Task goal: From the line containing "bulk modulus K: 138 GPa" down to the last line of the records below, give every line again without any change.

Information supplied:
La2O6VZn [R-3]
functional: DFT-HSE06
magnetic moment per atom: 0.10 μ_B/atom

rutile niobium(IV) oxide [P42/mnm]
functional: PBEsol+DMFT
largest screened d-shell local moment in the paramagnetic phase: 0.143 μB
max. d-shell μ_inst: 1.442 μB
m*/m_band: 1.166

MgO2Zn [P-4m2], (001) in-plane biaxial strain of +2%
functional: rigid-ion Morse (force field)
cell volume per atom: 11.9 Å³/atom

AsCdPt5 [P4/mmm]
functional: DFT-r2SCAN
frequency of the lowest Γ-point optical mode (negative values denote imaginary frequencies): 65.61 cm^-1

Ag4PdSr [P-6m2]
functional: optB86b-vdW
near-Fermi-level density of states (DOS, window half-width ≈ 0.2 eV): 0.285 states/eV per atom

Cu2InRh [P4/mmm], +1.2% strain applied along the [001] axis
functional: SevenNet-l3i5 (machine-learned potential)
remark: without LO-TO splitting
highest-frequency Γ mode without LO–TO splitting: 197 cm^-1

alpha-zinc pyrovanadate [C2/c]
functional: DFT-PBEsol
cell volume per atom: 13.2 Å³/atom
measured: Zn2V2O7 (C2/m): volume = 12.71 Å³/atom (diffraction)

AgAu4Sr [F-43m]
functional: DFT-r2SCAN
room-temperature resistivity: 24.0 μΩ·cm

CuTiZr [I4mm]
functional: DFT-r2SCAN
remark: without LO-TO splitting
highest-frequency Γ mode without LO–TO splitting: 263 cm^-1

Hf2ZrVN4 [P-6m2], on the lattice of Hf2ZrTiN4
functional: TM
near-Fermi-level density of states (DOS, window half-width ≈ 0.2 eV): 0.581 states/eV per atom

CdMgMoO6Zn [R3]
functional: DFT-PBEsol
calculated smallest valence-to-conduction band gap at the same k-point: 2.199 eV

C2GeSi9 [Pmm2]
functional: PET-MAD-S 1.6 (machine-learned potential)
Debye temperature from elastic wave velocities: 637.3 K

HgMg2Se5Zn2 [I-4m2]
functional: DFT-PBEsol
direction-averaged hole mass m_h (harmonic mean): 0.297 mₑ
G_VRH: 18.89 GPa
Young's modulus (Voigt–Reuss–Hill average): 50.81 GPa
C11: 86.05 GPa
C12: 29.86 GPa

Fr2PbCl4 [I4/mmm]
functional: PET-MAD-S 1.6 (machine-learned potential)
frequency of the lowest Γ-point optical mode (negative values denote imaginary frequencies): 22.86 cm^-1

HfLi2 [P6/mmm]
functional: DFT-PBEsol
frequency of the lowest Γ-point optical mode (negative values denote imaginary frequencies): 170.7 cm^-1
phonon resistivity ρ_ph perpendicular to c at room temperature: 45.65 μΩ·cm
phonon resistivity ρ_ph parallel to c at room temperature: 22.98 μΩ·cm
electron-phonon interaction constant lambda: 0.622
average distance an electron travels between collisions at room temperature: 4.913 nm

Fe2Co3Pt [P4mm]
functional: DFT-HSE06
remark: doubtful: the cell isn't fully relaxed
magnetic moment per atom: 2.14 μ_B/atom

K4NbO12Ta3 [Im-3m]
functional: r²SCAN+D3(BJ)
cell volume per atom: 12.6 Å³/atom

Ba2LaO6Ru [R-3], (0001) in-plane biaxial strain of -1.5%
functional: SevenNet-0 (machine-learned potential)
remark: not the ground state
total energy per atom referenced to zero strain: 3.331 meV atom⁻¹
average of the two in-plane principal stresses (tension taken as positive): -2.114 GPa

BeCl4Cu2 [I-42m], pressurized to 4 GPa
functional: DFT-r2SCAN
cell volume per atom: 18.1 Å³/atom

InO [I4/mmm]
functional: DFT-PBEsol
calculated smallest valence-to-conduction band gap at the same k-point: 0.531 eV

BiLu2O8Ta [C2]
functional: SevenNet-0 (machine-learned potential)
bulk modulus K: 138 GPa

Au4ScZr3 [I4mm]
functional: DFT-PBEsol
cell volume per atom: 19.3 Å³/atom

La2PtSe [P4/mmm]
functional: DFT-r2SCAN
cell volume per atom: 28.3 Å³/atom

Sr5Te2S2Se [C2/m]
functional: SevenNet-0 (machine-learned potential)
G_VRH: 19.88 GPa
Young's modulus (Voigt–Reuss–Hill average): 50.75 GPa
maximum zone-centre vibrational frequency of the computational cell: 190.7 cm^-1
ΔE_mix vs. C2/m Sr5S4Se and C2/m Sr5Te4Se: 26.46 meV atom⁻¹
Poisson's ratio (Voigt–Reuss–Hill average): 0.276
longitudinal wave velocity of the polycrystalline aggregate: 3.885 km/s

Your response:
bulk modulus K: 138 GPa

Au4ScZr3 [I4mm]
functional: DFT-PBEsol
cell volume per atom: 19.3 Å³/atom

La2PtSe [P4/mmm]
functional: DFT-r2SCAN
cell volume per atom: 28.3 Å³/atom

Sr5Te2S2Se [C2/m]
functional: SevenNet-0 (machine-learned potential)
G_VRH: 19.88 GPa
Young's modulus (Voigt–Reuss–Hill average): 50.75 GPa
maximum zone-centre vibrational frequency of the computational cell: 190.7 cm^-1
ΔE_mix vs. C2/m Sr5S4Se and C2/m Sr5Te4Se: 26.46 meV atom⁻¹
Poisson's ratio (Voigt–Reuss–Hill average): 0.276
longitudinal wave velocity of the polycrystalline aggregate: 3.885 km/s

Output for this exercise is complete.